L’Internationale Online (2016) Decolonising Archives. L’Internationale Books.

 Decolonising Archives presents the archive not as a neutral storehouse of cultural memory, but as a contested epistemic infrastructure through which power is organised, legitimised and resisted. The publication argues that coloniality survives beyond formal colonial rule through archival ownership, classification, access regimes, digitisation policies and market-driven extraction. Its central proposition is therefore double: archives must be protected from commodification as cultural capital, yet also radically rethought as sites where Western classificatory systems are exposed as instruments of imperial domination. The volume’s visual materials reinforce this argument: the cover image of Guinean women from unfinished revolutionary film footage, and the archival maps and visual-resistance materials reproduced in the Red Conceptualismos del Sur essay, show that archives are not inert remnants but unfinished political struggles. As a case study, RedCSur’s work with Latin American conceptualist and resistance archives demonstrates a decolonial practice grounded in preservation, collectivisation and activation rather than mere visibility; its Archives in Use platform seeks to return precarious artistic-political materials to public circulation without surrendering them to state violence or market neutralisation.
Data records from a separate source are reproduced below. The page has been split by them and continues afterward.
We ran r2SCAN meta-GGA on NdMn2Ge2 (I4/mmm) and found that its elastic shear modulus is 55.6 GPa, its E is 136 GPa, its Poisson's ratio σ is 0.23, its calculated density is 6.98 g cm⁻³, its bulk modulus is 82.6 GPa and its universal anisotropy factor A_U is 0.02.
When monoclinic Fe(SO4)2 (C2/m) is calculated with r2SCAN+U+rVV10, the separation of the two highest valence bands in the VBM spin channel is 0.04 eV.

Y_Ta at the unstable stacking fault along the 1/2[1-11] slip path on (110) in tantalum (Ta) (Im-3m) was studied in r²SCAN, where its Bader charge of Y (on the site nearest the fault plane) equals 1.17 e, its distance from Y to its nearest atom (on the site nearest the fault plane) equals 2.929 Å, its Bader charge of Y (far from the fault) equals 1.17 e, its distance from Y to its nearest atom (far from the fault) equals 2.97 Å and its relaxation volume (far from the fault) equals 8.4 Å³.
The reaction O-SiH2(NHtBu)* + H2O → O-SiH2(OH)* + tBuNH2 (co-reactant's ligand exchange; following O-H* + SiH2(NHtBu)2 → O-SiH2(NHtBu)* + tBuNH2; the grafted Si is bonded to one O of the surface) on amorphous SiO$_2$ with 4.1×10¹⁴ OH/cm² (1.45 nm² cell) was studied in HSE06-D3(BJ)//r2SCAN+rVV10 (remark: not checked against measurements; one patch of a glass that a learned potential made), where its adsorption energy before reaction (negative if bound) equals -0.47 eV and its reaction energy (from the separated reactants to the separated products) equals -0.14 eV.
An O atom (bonded to 2 In and 1 Zn; to 2 In, 1 Ga and 1 Zn without the defect; 2.94 Å from the defect) at an O vacancy (charge 0; the missing O was bonded to 1 In and 1 Ga; nearest metals In at 1.6 Å, Ga at 1.6 Å, In at 3.2 Å, Zn at 3.6 Å and Ga at 3.8 Å) in a-InGaZnO$_4$ at a low density of 4.75 g/cm³ was studied in r²SCAN (remark: such values missed their lab check; a learned potential made the glass), where its quadrupole coupling C_Q of ¹⁷O equals 3.98 MHz and its field-gradient asymmetry η equals 0.73.
atomic F adsorbed on a free sheet of graphene (coverage 0.77 per nm²) was studied in r2SCAN+rVV10, where its net Bader charge on the adsorbate equals -0.59 e, its work function change on adsorption equals 0.78 eV and its magnitude of the adsorbate's Hirshfeld spin moment equals 0.00 μB.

Simulation summary

LiNaO in Cmmm
functional: HISS
V/N: 12.3 Å3/atom

ZnMg2O3 in P-6m2, +2% biaxial strain in the (0001) plane, other dimensions held
functional: r²SCAN
calculated band-gap energy: 2.30 eV

Bi4Rh4SeS3 in R3
functional: PBEsol
CBM effective mass: 0.42 m0

Pd4Mo in I4/m, +1% biaxial strain in the (001) plane
functional: r2SCAN-L
near-Fermi-level density of states (DOS, window half-width ≈ 0.2 eV): 0.842 states/eV per atom
total energy per atom referenced to zero strain: 1.907 meV atom⁻¹
average in-plane stress (σxx + σyy)/2 (tensile > 0): 1.989 GPa

Ac3K2CsTe6 in C2/m
functional: HSE06
calculated band-gap energy: 2.58 eV

Sr6ZrO8 in Fm-3m, +4.5% uniaxial strain along [111], other dimensions held
functional: HSE06
calculated lowest direct band-gap energy E_dir: 4.959 eV

Na2RbH3 in Immm, +1.5% uniaxial strain along [001]
functional: LDA
total energy per atom referenced to zero strain: 0.216 meV atom⁻¹
uniaxial stress (tension positive): 0.531 GPa

1T-SnSe2 in P-3m1, +3.38% shear strain between [11-20] and [0001]
functional: rVV10
remark: doubtful: it relaxed to a cell whose proportions differ from the given one's by over 8%
total energy per atom referenced to zero strain: 0.851 meV atom⁻¹
shear stress σs: 0.300 GPa

ZnPt2Ba2 in R-3m
functional: SevenNet-0 (machine-learned potential)
remark: without LO-TO splitting
maximum zone-center phonon frequency (no LO-TO splitting): 180 cm^-1

AlGa2AsSe3 in Cm
functional: PET-OMAD-S (machine-learned potential)
formation enthalpy: -0.55 eV per atom

rutile VO2 in P42/mnm, -1% uniaxial strain along [110]
functional: LDA
near-Fermi-level density of states (DOS, window half-width ≈ 0.2 eV): 0.615 states/eV per atom
DOS spin polarization near EF: 61.98 %
highest spin moment of any atom: 0.762 Bohr magnetons

SnCd2Mg in P4/mmm, on the lattice of MgAg2Sn
functional: HSE06
lowest optical phonon frequency at Γ (imaginary shown as negative): 81.21 cm^-1

Al3In2As4Sb in Cm
functional: PBEsol
bulk elastic modulus: 61 GPa

In3BN2P2 in P-4m2, +0.75% biaxial strain in the (001) plane
functional: HSE06
V/N: 16.8 Å3/atom

CaS2 in I4/mcm
functional: PBEsol
hole conductivity effective mass (directional harmonic mean): 0.430 m0
GH: 38.44 GPa
modulus of elasticity (Hill average): 95.46 GPa
C11: 106.3 GPa
C12: 67.96 GPa

Cd8S6SeTe in R3m, -2% uniaxial strain along [0001]
functional: PET-OMAD-S (machine-learned potential)
total energy per atom referenced to zero strain: 2.065 meV atom⁻¹
uniaxial stress (tension positive): -1.252 GPa

BiInRb2I6 in R-3
functional: optB88-vdW
remark: doubtful: it includes the strain energy of another functional's geometry
formation enthalpy: -1.21 eV per atom

TaV2S5Se in P3m1
functional: r2SCAN+D3(BJ)
remark: doubtful
formation enthalpy: -1.12 eV per atom

PdNi2S4 in Cmmm
functional: PBEsol
remark: doubtful: two programs disagree under PBEsol
formation enthalpy: -0.27 eV per atom

CsY2TlS4 in P-6m2, on the lattice of CsY2TlSe4
functional: MACE-MPA-0 (machine-learned potential)
remark: without LO-TO splitting
maximum zone-center phonon frequency (no LO-TO splitting): 269 cm^-1

W2RuC2N in Amm2
functional: PET-OMAD-S (machine-learned potential)
lowest optical phonon frequency at Γ (imaginary shown as negative): -35.15 cm^-1

Ag2Al2S3Te in C2
functional: HSE06
calculated band-gap energy: 2.63 eV

AlIn2ScN4 in R-3m, at 8 GPa
functional: LAK
calculated band-gap energy: 2.50 eV

HfSe2 in R-3m, at 2 GPa
functional: HSE06+D3
unit-cell edge length a: 3.700 Å
unit cell dimension c: 18.49 Å
D_calc: 7.646 g/cm3
mean nearest-neighbour distance: 2.646 Å
smallest first-neighbour distance of selenium: 2.646 Å
longest Se bond length in the first coordination shell: 2.646 Å
observed: HfSe2 (P-3m1) at ambient pressure: density = 7.46 g/cm³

compound	symmetry	system	method	remark	ε(0)	experiment
β-N$_2$SZr$_2$	-	sheared by +0.75% between the [1$\bar{1}$00] and [11$\bar{2}$0] axes	r2SCAN meta-GGA	-	21.7	-
WSeTe	P63mc	-2.25% biaxial strain in the (0001) plane	PBE+D3(BJ)	-	16.1	-
rhombohedral BaO$_3$Ti	-	under biaxial strain of +3% in the (0001) plane, other dimensions fixed	DFT (PBE)	-	26.5	unstrained BaO3Ti (trigonal perovskite, R3m): static permittivity = 500 (173 to 203 K, approximate, below 100 MHz)
BiF$_5$	#87	-	PBE+D3(BJ)	-	7.1	-
InN$_2$Sc	#115	+1% equibiaxial strain in (001)	DFT (PBEsol)	-	12.4	-
AlGaN$_2$	#156	-	DFT (PBE)	-	9.7	-
wurtzite InP	P63mc	-	DFT (PBEsol)	doubtful	13.6	InP (zincblende, F-43m): static permittivity = 12.6 (300 K)
GeSi	#187	-0.8% equibiaxial strain in (0001)	r2SCAN meta-GGA	doubtful	12.7	-
PbSi3C4	P3m1	-	DFT (PBEsol)	doubtful	12.8	-
PbFCl-type ClOY	-	sheared by +3.38% between the [001] and [100] axes	r2SCAN meta-GGA	-	16.1	-
Br$_2$CaH$_{12}$O$_6$	#150	under uniaxial strain of +1% in the [0001] direction	DFT (PBEsol)	-	7.8	-
cubic CdS	#216	-	DFT (PBEsol)	doubtful	10.1	CdS (wurtzite, zincblende): static permittivity = 8.9 (300 K)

DFT results

Compound & Space group & Case & lab value & Theory & Result \\
\hline
C & R-3m & -0.5% uniaxial strain along [1-100] & unstrained C (Fd-3m): volume = 5.67 Å³/atom (diffraction) & rev-vdW-DF2 & volume 9.0 Å³ per atom \\
Al$_2$PAs & R3m & - & - & GW (G0W0@PBE) & calculated smallest direct gap 2.963 eV \\
ZrMoN2 & R-3m & - & - & r²SCAN & lattice constant a 3.198 Å; lattice constant c 14.98 Å; density 8.081 g/cm³; mean distance to the nearest neighbour 2.228 Å \\
NaBa$_4$Bi$_3$O & I4/mcm & under uniaxial strain of +1% in the [001] direction & - & GGA-PBEsol & mean transverse strain -0.313 % \\
BaSrHfZrO6 & P2/m & at 8 GPa & - & RPBE & hole mass (harmonic mean over directions) 1.509 m_e \\
HfZr$_3$Au$_6$In$_6$ & I-42m & -2.4% biaxial strain parallel to (001) & - & GGA-PBE & strain normal to the (001) plane 3.026 % \\
body-centered cubic Mo & - & - & shear modulus = 125.6 GPa (bcc, polycrystal, 298 K), Young's modulus = 325 GPa (bcc), C11 = 460 GPa (bcc), C12 = 163 GPa (body-centered cubic, quoted earlier experiment) & LAK & density of states within about 0.2 eV of the Fermi level 0.536 states/eV per atom; mean Fermi velocity 8.227 10⁵ m/s; shear modulus (Hill average) 114.7 GPa; Young's modulus (Hill average) 297.4 GPa; elastic constant C11 451.2 GPa; elastic constant C12 140.3 GPa \\
Mn$_3$Ni$_2$O$_7$ & Cmcm & - & - & PBE+U & largest spin moment on one atom 4.050 μB \\
Sr2TiNbO6 & P4/mmm & - & - & vdW-DF-cx & density of states within about 0.2 eV of the Fermi level 0.209 states/eV per atom \\
YInN$_2$ & P-3m1 & P = 8 GPa & - & GGA-PBEsol & hole mass (harmonic mean over directions) 0.418 m_e \\
Pd$_8$Ge$_3$Si & Pmm2 & P = 8 GPa & - & WC & density of states within about 0.4 eV of the Fermi level 0.440 states/eV per atom \\
MoS$_3$ & - & 2D form & - & GGA-PBEsol & electron affinity 5.39 eV \\
In3GaSe3S & P3m1 & +1% biaxial strain in the (0001) plane & - & PBE+D3(BJ) & calculated smallest direct gap 0.263 eV \\
KAlV$_3$O$_8$ & Cm & - & - & PBE+U & lattice constant a 12.40 Å; lattice constant b 3.875 Å; lattice constant c 6.344 Å; β of the conventional cell 107.7 ° \\
InTe & C2/m & - & InTe (Fm-3m): volume = 29.22 Å³/atom (diffraction) & LDA & volume 29.5 Å³ per atom \\
BiAlS$_3$ & R3c & P = 1 GPa & - & GGA-PBEsol & static dielectric constant 30.2 \\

Fraser and Todd’s essay on Indigenous research in Canada deepens the critique by insisting that decolonising state archives can only ever be partial, since such institutions remain bound to settler-colonial nation-making. Ultimately, the collection concludes that decolonial archival work is not simply a matter of digitising documents, but of transforming the conditions under which memory becomes knowledge, evidence, commons and political action.